It
was a scene worthy of the third Omen movie.
Late in the evening on New Year’s Eve, 1999, Boris Yeltsin announced his
resignation as president of Russia and the elevation of his successor Vladimir
Putin—the new “strong hand” for a new millennium. Neither Russia nor the rest
of the world realized what his elevation and subsequent election meant at the
time, but maybe we shouldn’t judge ourselves too harshly. Vitaly Mansky only
had an inkling of how bad things could get, even though repeatedly filmed Putin
up close and personal for a series of documentaries broadcast on Russian state
television. Mansky still had all his raw footage, so he was able to reassemble
it into an eerie chronicle of Putin’s solidification of power. Hindsight is
disconcertingly spooky in Mansky’s Putin’s
Witnesses (trailer
here),
which screens as part of a mini-Mansky retrospective at the 2018 Camden International Film Festival.
Mansky
is no stranger to controversy. He rather ticked off two oppressive regimes when
he turned the Russian financed puff piece he was supposed to be shooting in the
DPRK into Under the Sun, an expose of the pariah nation’s propaganda techniques. He now
resides in Latvia. Putin’s Witnesses will
make it even more difficult for him to return to his homeland for the foreseeable
future.
At
times, the fly-on-the-wall footage Mansky captured is just jaw-dropping. We see
in no uncertain terms how Putin’s campaign team staged events for the benefit
of the complaint state media, like the supposedly spontaneous visit to his beloved
grey-hair elementary teacher (actually, that was Mansky’s idea). It also
clearly contradicts the notion that Putin was too busy with affairs of state to
engage in a traditional campaign.
Simultaneously,
Mansky was also working on profiles of Yeltsin, so he has ample footage of the
late president and his family reacting to his hand-picked successor electoral victory
and the early months of his first full term. As you might expect, their initial
elation gives way to pronounced disappointment. Yet, easily the most telling
sequence in the film occurs during election night at the Putin campaign war
room, allowing Mansky to explain how nearly the entire inner circle have now
joined the opposition or died under mysterious circumstances.
Arguably,
the most important (and under-reported in Western media) events Mansky
documents involve Putin’s re-embrace of Soviet anthems, banners, and iconography.
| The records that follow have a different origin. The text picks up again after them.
Computed values

Within PBEsol, rhombohedral Sc<sub>3</sub>N<sub>2</sub> (R-3m) is found to have a volume per atom of 13.9 Å3/atom.

monoclinic ordered Ga<sub>0.4</sub>Al<sub>0.6</sub>As (C2) was studied in PET-OMAD-S (machine-learned potential), where its volume per atom equals 22.9 Å3/atom.

tetragonal strontium disulfide (I4/mcm) (1.5 GPa) was studied in PBEsol, where its volume per atom equals 22.5 Å3/atom.

Experimentally, Li2TiF6 (P42/mnm) has a volume of 10.64 Å³/atom (diffraction). trigonal lithium hexafluorotitanate (P-31m) was studied in r2SCAN, where its volume per atom equals 10.0 Å3/atom.

monoclinic La<sub>2</sub>Sn<sub>2</sub>S<sub>3</sub>OCl<sub>2</sub> (Pm) was studied in r2SCAN, where its volume per atom equals 29.6 Å3/atom.

KNaCu2Se2 (P-3m1) (-1% biaxial strain in the (0001) plane) was studied in LDA, where its volume per atom equals 20.3 Å3/atom.

In experiments on YSF (P63/mmc), the volume is 19.75 Å³/atom (diffraction). orthorhombic yttrium sulfofluoride (Pnma) was studied in PBEsol, where its volume per atom equals 20.0 Å3/atom.

orthorhombic Ca<sub>3</sub>CdO<sub>4</sub> (Pmmm) was studied in vdW-DF2, where its volume per atom equals 14.6 Å3/atom.

In experiments on Ba2OTe (P4/nmm), the volume is 31.49 Å³/atom (200 K, diffraction). Within r2SCAN-L, tetragonal Ba<sub>2</sub>OTe (P4/nmm) is found to have a volume per atom of 32.0 Å3/atom.

orthorhombic SiGa (Amm2) was studied in PBEsol, where its volume per atom equals 16.4 Å3/atom.

Within PBEsol, tetragonal Tl<sub>2</sub>TeCl<sub>2</sub>Br<sub>4</sub> (I4/m) is found to have a volume per atom of 30.9 Å3/atom.

Within CHGNet 0.3.0 (machine-learned potential), CdSnS2 (C2/m) (-2.4% biaxial strain in the (001) plane) is found to have a volume per atom of 22.9 Å3/atom.

tetragonal CsBe<sub>4</sub>P<sub>2</sub>As (P4/mmm) was studied in PBEsol+D3(BJ), where its volume per atom equals 16.5 Å3/atom.

Within HSE06, monoclinic CdCl<sub>3</sub> (C2) is found to have a volume per atom of 36.8 Å3/atom.

Experimentally, LuNi4Sn (F-43m) has a volume of 14.18 Å³/atom (diffraction). Within optB88-vdW, LuNi4Sn (F-43m) is found to have a volume per atom of 14.3 Å3/atom.

La2Te3 (R-3c) was studied in r2SCAN+D3(BJ), where its volume per atom equals 41.0 Å3/atom.

tetragonal CaCoRuGe<sub>2</sub> (I-4m2) was studied in HISS, where its volume per atom equals 16.9 Å3/atom.

Within HSE06, Mg2VO4 (C2/m) is found to have a volume per atom of 11.3 Å3/atom.

As measured, unstrained ZnSe (F-43m) has a volume of 22.55 Å³/atom (diffraction). Within HSE06, ZnSe (R3m) (+2% biaxial strain in the (0001) plane) is found to have a volume per atom of 23.8 Å3/atom.

Within rVV10, monoclinic cobalt tribromide (C2/m) is found to have a volume per atom of 24.7 Å3/atom.

rhombohedral Rb<sub>3</sub>YBr<sub>6</sub> (R-3) was studied in HSE03, where its volume per atom equals 42.3 Å3/atom.

Within revTPSS, hexagonal MgTa<sub>2</sub>C (P6<sub>3</sub>/mmc) is found to have a volume per atom of 15.5 Å3/atom.

tetragonal Mo<sub>2</sub>IrSi<sub>3</sub> (P4/mmm) was studied in TM, where its volume per atom equals 13.5 Å3/atom.

Within SevenNet-l3i5 (machine-learned potential), orthorhombic ordered Hg<sub>0.5</sub>Zn<sub>0.5</sub>S (Pmn2<sub>1</sub>) is found to have a volume per atom of 23.4 Å3/atom.

Within PBEsol, half-Heusler ZrRhBi ((001)-plane biaxial strain: -1%) is found to have a volume per atom of 21.2 Å3/atom.

Within r2SCAN+SOC, cubic Ti<sub>3</sub>Sn (Pm-3m) ((001)-plane biaxial strain: -0.8%) is found to have a volume per atom of 17.9 Å3/atom.

Experimentally, unstrained AgAlTe2 (I-42d) has a volume of 29.31 Å³/atom (diffraction). Within r2SCAN, chalcopyrite silver aluminum ditelluride ((110)-plane biaxial strain: -1.6%) is found to have a volume per atom of 30.2 Å3/atom.

Within r2SCAN, Ta3W2 (I4/mmm) is found to have a volume per atom of 17.0 Å3/atom.

Within PBEsol, TiSi2-type RuAl<sub>2</sub> (3 GPa) is found to have a volume per atom of 13.5 Å3/atom.

Within PET-OMAD-S (machine-learned potential), LiLaRhSb (F-43m) is found to have a volume per atom of 19.6 Å3/atom.

CsBa2O6I (R3) was studied in r2SCAN, where its volume per atom equals 20.2 Å3/atom.

hexagonal SrRuZn (P-6m2) was studied in mBEEF, where its volume per atom equals 22.7 Å3/atom.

It is pretty surreal to watch Nikita Mikhalkov, the director of Burnt by the Sun, and his composer father
de-Communizing an old Soviet marching dirge, but Mansky has the footage to
prove it happened. Frankly, every conservative drinking Trump’s Russian Kool-Aid
needs to see this film. Remember Reagan and the Cold War? The Gipper would
recognize Putin for exactly what he is: a tyrant and a dangerous enemy of the
Free World.
Like
Under the Sun, Putin’s Witnesses is a pretty gutsy work of documentary filmmaking.
What really distinguishes the latter from other Putin docs is the way Mansky ruthlessly
judges his own culpability. He had misgivings about the former KGB agent right
from the start, but he still participated in Putin’s PR campaign. Yet, if
someone else had done it, the world would most likely never have the chance to
see this footage. Editor Gunta Ikere also deserves enormous credit for helping
shape Mansky’s footage into such an urgent and compelling narrative. We see,
slowly but surely, how democracy is undermined and freedom is lost. Very highly
recommended, Putin’s Witnesses screens
Friday evening (9/14), as part of this year’s CIFF.